Optimal Exact-Regenerating Codes for Distributed Storage at the MSR and MBR Points via a Product-Matrix Construction

TL;DR

This paper introduces explicit, optimal constructions of exact-regenerating codes for distributed storage that work for all feasible parameters, simplifying system operation and allowing flexible network size choices.

Contribution

It provides the first explicit constructions of exact-regenerating codes for all parameters, independent of network size, using a novel product-matrix framework.

Findings

Constructed optimal MBR codes for all feasible [n, k, d] values.

Developed MSR codes for all [n, k, d >= 2k-2] parameters.
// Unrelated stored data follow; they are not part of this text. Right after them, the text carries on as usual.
crystal	space group	case	method	remark	result	observed
SbBN2	P-3m1	C substituting for N (next to 3 B), 1 in 16	HSE06@PBE	doubtful	calculated widest gap near the Fermi level 1.420 eV	-
In<sub>3</sub>P<sub>2</sub>As	#8	-	HSE06	-	calculated widest gap near the Fermi level 0.923 eV; calculated gap between filled and empty levels 0.923 eV	-
rhombohedral perovskite BiAlO<sub>3</sub>	-	Hg<sub>Al</sub> defect, 1-in-8 replacement	PBE0@PBE	-	calculated widest gap near the Fermi level 2.628 eV; calculated gap between filled and empty levels 1.597 eV; net spin moment of the cell 1 μB; largest spin moment on one atom 0.121 μB	-
La<sub>2</sub>YLuO<sub>6</sub>	#156	neutral V<sub>O</sub> defect (next to 3 La and 1 Y), supercell size: 30 atoms	HSE06@PBE	-	calculated widest gap near the Fermi level 4.133 eV; calculated gap between filled and empty levels 1.323 eV	-
HgZnSSe	#160	-	r2SCANh+D4	-	calculated widest gap near the Fermi level 0.792 eV; calculated gap between filled and empty levels 0.792 eV	-
LiInO<sub>2</sub>	#129	at a (001) biaxial strain of +1.5%, indices referred to the ordered structure's axes	rVV10	-	calculated widest gap near the Fermi level 1.252 eV; calculated gap between filled and empty levels 1.252 eV	LiInO2 (I41/amd): optical gap = 4.0 eV (from a Tauc plot, at an unstated temperature, by diffuse reflectance, on a powder)
CaLa<sub>2</sub>S<sub>4</sub>	#122	-	r2SCAN	-	calculated widest gap near the Fermi level 2.552 eV; calculated gap between filled and empty levels 2.552 eV	CaLa2S4 (Th3P4 type, I-43d): band gap = 2.7 eV (powder)
HfZr<sub>2</sub>Se<sub>6</sub>	-	As<sub>Se</sub> defect in a sheet, 1-in-24 replacement	PBEsol	-	calculated widest gap near the Fermi level 0.217 eV; calculated gap between filled and empty levels 0.000 eV	-
Li<sub>2</sub>TaNbO<sub>6</sub>	#146	-	RPBE	-	calculated widest gap near the Fermi level 3.385 eV; calculated gap between filled and empty levels 3.385 eV	-
Li<sub>5</sub>CuNb<sub>2</sub>S<sub>8</sub>	#115	two solute atoms far from each other	HSE06	-	calculated widest gap near the Fermi level 3.146 eV; calculated gap between filled and empty levels 3.146 eV	-
SiGe<sub>5</sub>N<sub>8</sub>	#6	-	HSE06@PBE	-	calculated widest gap near the Fermi level 3.851 eV; calculated gap between filled and empty levels 3.851 eV	-
GeSb2Se2Te2	-	I substituting for Te (3-fold site) in a sheet, 1 in 8	PBEsol	doubtful: the moment doesn't fit the electron count, so bands are partly filled on this k-mesh	calculated widest gap near the Fermi level 0.221 eV; calculated gap between filled and empty levels 0.000 eV	-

Simplified system operation through the product-matrix approach.

Abstract

Regenerating codes are a class of distributed storage codes that optimally trade the bandwidth needed for repair of a failed node with the amount of data stored per node of the network. Minimum Storage Regenerating (MSR) codes minimize first, the amount of data stored per node, and then the repair bandwidth, while Minimum Bandwidth Regenerating (MBR) codes carry out the minimization in the reverse order. An [n, k, d] regenerating code permits the data to be recovered by connecting to any k of the n nodes in the network, while requiring that repair of a failed node be made possible by connecting (using links of lesser capacity) to any d nodes. Previous, explicit and general constructions of exact-regenerating codes have been confined to the case n=d+1. In this paper, we present optimal, explicit constructions of MBR codes for all feasible values of [n, k, d] and MSR codes for all [n, k, d >= 2k-2], using a product-matrix framework. The particular product-matrix nature of the constructions is shown to significantly simplify system operation. To the best of our knowledge, these are the first constructions of exact-regenerating codes that allow the number n of nodes in the distributed storage network, to be chosen independent of the other parameters. The paper also contains a simpler description, in the product-matrix framework, of a previously constructed MSR code in which the parameter d satisfies [n=d+1, k, d >= 2k-1].